[Task statement] Below are entries. Copy exactly the lines running from the line that holds "HfSeTe; -; sheet, +4.8%" to the line that holds "α-SiZr; -; biaxial", with both ends included.

[Collected data]
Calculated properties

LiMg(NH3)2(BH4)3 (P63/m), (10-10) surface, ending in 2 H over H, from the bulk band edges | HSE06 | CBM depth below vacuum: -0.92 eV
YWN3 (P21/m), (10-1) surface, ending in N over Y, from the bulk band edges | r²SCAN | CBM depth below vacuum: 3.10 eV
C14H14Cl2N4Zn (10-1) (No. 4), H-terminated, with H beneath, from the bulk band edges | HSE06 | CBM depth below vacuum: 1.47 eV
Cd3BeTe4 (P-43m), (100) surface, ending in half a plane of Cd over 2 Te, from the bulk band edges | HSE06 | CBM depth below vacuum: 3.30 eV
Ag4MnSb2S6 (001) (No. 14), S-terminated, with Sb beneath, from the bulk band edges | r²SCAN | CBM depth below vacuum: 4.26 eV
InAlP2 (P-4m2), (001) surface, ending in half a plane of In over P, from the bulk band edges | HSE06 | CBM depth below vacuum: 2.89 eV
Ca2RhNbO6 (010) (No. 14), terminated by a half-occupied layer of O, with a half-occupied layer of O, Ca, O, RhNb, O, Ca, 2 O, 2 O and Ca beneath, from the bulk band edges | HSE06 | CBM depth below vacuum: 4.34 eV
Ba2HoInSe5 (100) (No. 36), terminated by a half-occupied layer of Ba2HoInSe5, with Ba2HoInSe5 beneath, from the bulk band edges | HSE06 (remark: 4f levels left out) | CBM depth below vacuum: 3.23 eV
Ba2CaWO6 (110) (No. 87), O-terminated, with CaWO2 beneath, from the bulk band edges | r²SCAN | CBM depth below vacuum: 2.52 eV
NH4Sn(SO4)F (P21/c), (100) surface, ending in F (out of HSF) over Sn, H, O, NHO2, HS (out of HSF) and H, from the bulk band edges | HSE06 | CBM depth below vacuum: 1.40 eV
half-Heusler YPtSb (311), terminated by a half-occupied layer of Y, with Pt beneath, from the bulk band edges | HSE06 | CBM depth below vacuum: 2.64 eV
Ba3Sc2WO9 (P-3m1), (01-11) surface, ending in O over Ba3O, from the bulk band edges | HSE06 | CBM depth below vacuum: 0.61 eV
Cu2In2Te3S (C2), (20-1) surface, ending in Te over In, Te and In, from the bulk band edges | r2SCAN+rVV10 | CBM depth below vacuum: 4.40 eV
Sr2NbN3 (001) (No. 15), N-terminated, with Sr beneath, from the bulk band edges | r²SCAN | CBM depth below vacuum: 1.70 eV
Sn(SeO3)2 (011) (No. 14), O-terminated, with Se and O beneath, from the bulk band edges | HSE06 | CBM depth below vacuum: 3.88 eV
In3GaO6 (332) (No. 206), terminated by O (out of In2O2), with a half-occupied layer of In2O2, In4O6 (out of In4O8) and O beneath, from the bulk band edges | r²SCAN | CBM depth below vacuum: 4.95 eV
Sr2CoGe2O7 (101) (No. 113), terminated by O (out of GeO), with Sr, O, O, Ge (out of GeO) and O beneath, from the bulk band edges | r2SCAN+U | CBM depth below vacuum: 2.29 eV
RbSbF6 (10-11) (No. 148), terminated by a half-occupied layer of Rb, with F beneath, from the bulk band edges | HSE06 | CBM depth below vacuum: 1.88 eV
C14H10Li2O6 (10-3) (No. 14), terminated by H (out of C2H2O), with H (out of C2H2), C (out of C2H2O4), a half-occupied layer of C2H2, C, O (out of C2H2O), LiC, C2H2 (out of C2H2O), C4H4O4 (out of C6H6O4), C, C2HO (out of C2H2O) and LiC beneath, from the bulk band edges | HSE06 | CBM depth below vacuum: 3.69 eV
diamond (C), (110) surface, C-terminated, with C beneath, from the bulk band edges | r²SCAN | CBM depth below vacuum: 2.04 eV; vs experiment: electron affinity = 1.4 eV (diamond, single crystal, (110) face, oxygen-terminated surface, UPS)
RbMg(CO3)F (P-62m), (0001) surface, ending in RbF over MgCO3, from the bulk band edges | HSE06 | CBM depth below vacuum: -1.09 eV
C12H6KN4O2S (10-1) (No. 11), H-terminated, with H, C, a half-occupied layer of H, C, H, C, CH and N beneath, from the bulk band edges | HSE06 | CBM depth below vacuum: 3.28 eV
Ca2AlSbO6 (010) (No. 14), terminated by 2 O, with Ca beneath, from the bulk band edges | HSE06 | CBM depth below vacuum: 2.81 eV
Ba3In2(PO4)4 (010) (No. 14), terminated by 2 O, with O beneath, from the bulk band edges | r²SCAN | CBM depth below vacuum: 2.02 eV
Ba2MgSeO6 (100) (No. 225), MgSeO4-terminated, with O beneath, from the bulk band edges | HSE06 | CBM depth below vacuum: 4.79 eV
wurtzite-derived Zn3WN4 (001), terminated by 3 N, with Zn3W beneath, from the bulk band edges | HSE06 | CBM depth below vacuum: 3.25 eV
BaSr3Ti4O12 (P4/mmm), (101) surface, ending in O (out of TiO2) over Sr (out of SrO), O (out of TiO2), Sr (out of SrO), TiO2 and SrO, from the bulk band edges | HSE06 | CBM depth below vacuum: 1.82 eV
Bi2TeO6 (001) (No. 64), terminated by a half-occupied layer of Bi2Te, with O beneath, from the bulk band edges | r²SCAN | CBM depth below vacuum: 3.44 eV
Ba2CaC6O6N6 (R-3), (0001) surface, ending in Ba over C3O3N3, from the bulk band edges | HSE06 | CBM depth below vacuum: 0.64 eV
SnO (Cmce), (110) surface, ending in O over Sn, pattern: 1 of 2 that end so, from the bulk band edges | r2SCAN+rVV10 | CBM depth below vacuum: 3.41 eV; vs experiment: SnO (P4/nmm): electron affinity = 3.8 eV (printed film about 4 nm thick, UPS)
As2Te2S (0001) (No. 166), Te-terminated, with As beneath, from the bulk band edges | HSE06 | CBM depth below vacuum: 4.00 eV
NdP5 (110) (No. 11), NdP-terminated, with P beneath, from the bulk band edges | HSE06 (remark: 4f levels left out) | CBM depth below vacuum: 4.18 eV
* * *
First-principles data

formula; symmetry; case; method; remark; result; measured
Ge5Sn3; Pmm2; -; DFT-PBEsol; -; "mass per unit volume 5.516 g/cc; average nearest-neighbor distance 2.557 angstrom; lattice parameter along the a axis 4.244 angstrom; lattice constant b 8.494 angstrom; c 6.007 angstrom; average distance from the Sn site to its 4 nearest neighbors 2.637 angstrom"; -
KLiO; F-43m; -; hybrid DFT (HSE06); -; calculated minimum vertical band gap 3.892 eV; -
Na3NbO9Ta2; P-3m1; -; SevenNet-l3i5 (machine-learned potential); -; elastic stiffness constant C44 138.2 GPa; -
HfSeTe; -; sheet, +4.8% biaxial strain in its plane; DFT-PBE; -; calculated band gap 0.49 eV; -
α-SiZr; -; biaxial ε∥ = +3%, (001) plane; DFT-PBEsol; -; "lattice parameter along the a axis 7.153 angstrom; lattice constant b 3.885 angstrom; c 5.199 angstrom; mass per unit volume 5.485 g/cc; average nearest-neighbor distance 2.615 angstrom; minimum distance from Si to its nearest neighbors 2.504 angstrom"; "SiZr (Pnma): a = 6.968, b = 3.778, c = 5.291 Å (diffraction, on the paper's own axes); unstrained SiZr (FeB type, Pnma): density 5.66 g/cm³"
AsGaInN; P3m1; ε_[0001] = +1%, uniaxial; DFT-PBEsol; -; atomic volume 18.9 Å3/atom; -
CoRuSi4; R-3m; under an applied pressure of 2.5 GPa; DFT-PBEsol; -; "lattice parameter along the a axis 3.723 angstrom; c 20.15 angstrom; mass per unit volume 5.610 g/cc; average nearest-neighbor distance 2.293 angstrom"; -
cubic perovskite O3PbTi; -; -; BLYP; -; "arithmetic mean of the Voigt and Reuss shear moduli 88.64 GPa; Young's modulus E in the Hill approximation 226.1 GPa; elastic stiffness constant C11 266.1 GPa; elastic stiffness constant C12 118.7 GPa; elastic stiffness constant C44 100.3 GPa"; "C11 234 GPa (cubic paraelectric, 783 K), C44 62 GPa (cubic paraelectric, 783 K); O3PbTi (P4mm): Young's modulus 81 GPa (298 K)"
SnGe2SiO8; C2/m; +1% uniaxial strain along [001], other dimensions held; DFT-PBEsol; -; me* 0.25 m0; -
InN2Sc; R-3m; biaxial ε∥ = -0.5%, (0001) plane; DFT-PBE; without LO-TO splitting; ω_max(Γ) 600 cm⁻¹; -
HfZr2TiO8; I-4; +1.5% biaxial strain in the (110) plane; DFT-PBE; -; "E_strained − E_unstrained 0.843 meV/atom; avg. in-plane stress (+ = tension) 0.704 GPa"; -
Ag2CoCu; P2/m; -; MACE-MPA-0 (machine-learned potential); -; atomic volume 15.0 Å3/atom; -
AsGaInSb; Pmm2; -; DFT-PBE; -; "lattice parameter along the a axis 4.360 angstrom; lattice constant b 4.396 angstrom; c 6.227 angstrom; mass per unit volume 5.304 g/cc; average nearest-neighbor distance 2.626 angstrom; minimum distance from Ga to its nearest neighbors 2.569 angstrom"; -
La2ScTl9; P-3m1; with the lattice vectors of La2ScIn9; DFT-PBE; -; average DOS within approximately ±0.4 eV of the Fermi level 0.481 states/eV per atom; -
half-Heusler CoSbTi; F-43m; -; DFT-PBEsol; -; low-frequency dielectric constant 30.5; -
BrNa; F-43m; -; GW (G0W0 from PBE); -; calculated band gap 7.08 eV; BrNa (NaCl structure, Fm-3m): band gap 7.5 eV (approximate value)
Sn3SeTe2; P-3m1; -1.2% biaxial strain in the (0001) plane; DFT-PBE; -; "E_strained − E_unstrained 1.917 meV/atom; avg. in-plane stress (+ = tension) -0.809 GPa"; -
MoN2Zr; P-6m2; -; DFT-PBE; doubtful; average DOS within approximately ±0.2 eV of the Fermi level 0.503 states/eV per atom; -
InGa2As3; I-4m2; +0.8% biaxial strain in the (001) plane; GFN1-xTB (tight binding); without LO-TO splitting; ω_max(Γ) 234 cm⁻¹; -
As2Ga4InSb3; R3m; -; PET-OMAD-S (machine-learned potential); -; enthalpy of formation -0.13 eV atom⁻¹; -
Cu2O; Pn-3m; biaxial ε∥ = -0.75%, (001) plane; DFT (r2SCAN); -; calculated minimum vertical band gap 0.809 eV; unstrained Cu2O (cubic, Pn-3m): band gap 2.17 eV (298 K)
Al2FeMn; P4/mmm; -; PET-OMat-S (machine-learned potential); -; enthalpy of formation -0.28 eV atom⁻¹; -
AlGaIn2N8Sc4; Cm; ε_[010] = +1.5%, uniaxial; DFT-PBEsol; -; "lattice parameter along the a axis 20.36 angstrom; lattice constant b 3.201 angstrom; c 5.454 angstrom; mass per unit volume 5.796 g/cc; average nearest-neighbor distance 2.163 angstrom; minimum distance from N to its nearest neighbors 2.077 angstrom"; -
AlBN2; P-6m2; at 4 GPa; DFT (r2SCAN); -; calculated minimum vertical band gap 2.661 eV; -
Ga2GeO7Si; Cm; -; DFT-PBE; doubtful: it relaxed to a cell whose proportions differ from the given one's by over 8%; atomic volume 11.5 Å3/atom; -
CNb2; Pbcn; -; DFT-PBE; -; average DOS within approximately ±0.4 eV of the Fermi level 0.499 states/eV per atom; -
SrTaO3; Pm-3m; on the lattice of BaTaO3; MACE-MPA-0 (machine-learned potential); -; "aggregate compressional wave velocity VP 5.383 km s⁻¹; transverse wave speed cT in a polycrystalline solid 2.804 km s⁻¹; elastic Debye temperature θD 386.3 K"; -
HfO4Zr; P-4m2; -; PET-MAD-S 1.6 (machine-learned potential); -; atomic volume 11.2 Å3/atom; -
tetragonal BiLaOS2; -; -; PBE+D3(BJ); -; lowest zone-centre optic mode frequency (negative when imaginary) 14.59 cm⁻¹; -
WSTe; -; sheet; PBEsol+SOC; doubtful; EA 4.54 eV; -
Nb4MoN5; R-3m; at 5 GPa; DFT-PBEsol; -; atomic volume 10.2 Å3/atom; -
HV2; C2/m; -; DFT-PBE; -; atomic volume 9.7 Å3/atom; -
==
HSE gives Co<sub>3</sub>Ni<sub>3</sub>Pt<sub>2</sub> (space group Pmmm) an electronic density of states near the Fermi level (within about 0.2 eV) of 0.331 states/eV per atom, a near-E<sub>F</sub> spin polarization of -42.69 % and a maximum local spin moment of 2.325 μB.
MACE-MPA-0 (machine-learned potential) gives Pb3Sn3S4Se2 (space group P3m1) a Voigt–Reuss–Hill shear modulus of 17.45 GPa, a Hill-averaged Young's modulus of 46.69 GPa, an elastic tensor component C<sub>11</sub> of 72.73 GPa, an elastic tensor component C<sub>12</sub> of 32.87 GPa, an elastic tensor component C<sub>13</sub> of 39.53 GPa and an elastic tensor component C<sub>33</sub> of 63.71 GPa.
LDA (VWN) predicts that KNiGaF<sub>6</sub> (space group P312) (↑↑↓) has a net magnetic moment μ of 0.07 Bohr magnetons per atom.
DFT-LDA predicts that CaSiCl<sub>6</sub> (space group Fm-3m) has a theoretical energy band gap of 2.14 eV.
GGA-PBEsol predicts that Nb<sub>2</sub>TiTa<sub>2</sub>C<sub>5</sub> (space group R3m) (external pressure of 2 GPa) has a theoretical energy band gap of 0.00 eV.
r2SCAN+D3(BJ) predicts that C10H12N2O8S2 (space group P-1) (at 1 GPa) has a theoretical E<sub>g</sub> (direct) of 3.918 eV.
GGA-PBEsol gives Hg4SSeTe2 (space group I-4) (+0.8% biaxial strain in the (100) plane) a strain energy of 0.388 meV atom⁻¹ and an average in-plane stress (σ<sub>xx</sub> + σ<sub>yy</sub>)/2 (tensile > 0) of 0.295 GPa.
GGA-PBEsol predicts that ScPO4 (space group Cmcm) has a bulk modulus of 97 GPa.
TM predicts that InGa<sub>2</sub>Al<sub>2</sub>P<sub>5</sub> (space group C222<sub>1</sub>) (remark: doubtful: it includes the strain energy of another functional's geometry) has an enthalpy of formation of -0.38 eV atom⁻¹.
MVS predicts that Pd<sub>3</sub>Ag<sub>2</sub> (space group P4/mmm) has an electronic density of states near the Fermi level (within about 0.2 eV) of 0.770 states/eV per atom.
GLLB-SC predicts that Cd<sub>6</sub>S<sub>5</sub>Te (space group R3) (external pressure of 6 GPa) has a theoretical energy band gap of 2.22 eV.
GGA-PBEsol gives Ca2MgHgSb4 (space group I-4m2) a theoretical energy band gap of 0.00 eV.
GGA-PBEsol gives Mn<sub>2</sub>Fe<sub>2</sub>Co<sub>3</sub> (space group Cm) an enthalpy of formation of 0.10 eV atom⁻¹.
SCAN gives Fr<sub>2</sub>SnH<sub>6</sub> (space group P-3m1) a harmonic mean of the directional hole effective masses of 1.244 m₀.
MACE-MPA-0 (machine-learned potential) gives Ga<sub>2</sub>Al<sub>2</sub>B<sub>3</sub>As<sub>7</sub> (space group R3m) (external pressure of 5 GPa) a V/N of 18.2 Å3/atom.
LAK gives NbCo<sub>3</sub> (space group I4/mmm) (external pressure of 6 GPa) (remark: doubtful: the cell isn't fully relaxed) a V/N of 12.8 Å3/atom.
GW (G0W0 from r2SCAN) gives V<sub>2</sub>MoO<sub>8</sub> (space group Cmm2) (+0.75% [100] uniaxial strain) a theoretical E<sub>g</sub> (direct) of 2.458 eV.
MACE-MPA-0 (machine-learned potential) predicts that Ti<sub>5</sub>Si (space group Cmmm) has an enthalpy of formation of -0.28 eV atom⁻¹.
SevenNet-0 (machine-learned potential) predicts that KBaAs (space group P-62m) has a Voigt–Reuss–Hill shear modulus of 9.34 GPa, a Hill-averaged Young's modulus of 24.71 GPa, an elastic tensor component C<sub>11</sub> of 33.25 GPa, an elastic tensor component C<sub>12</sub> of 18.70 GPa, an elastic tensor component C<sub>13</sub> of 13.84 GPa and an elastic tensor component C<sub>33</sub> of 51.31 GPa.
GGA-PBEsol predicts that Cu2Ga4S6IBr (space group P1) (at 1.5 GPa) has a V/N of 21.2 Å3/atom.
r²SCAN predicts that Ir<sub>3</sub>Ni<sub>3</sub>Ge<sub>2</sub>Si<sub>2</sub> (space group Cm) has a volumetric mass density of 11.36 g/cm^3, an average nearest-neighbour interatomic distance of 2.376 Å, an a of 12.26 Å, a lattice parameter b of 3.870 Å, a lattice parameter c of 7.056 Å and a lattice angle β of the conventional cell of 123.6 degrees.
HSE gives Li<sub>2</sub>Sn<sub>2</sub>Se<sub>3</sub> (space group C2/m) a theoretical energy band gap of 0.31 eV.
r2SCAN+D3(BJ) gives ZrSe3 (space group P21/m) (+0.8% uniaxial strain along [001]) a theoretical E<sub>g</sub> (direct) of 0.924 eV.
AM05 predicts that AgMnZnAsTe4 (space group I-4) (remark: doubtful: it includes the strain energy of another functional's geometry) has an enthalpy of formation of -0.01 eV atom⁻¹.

[Answer for the task]
HfSeTe; -; sheet, +4.8% biaxial strain in its plane; DFT-PBE; -; calculated band gap 0.49 eV; -
α-SiZr; -; biaxial ε∥ = +3%, (001) plane; DFT-PBEsol; -; "lattice parameter along the a axis 7.153 angstrom; lattice constant b 3.885 angstrom; c 5.199 angstrom; mass per unit volume 5.485 g/cc; average nearest-neighbor distance 2.615 angstrom; minimum distance from Si to its nearest neighbors 2.504 angstrom"; "SiZr (Pnma): a = 6.968, b = 3.778, c = 5.291 Å (diffraction, on the paper's own axes); unstrained SiZr (FeB type, Pnma): density 5.66 g/cm³"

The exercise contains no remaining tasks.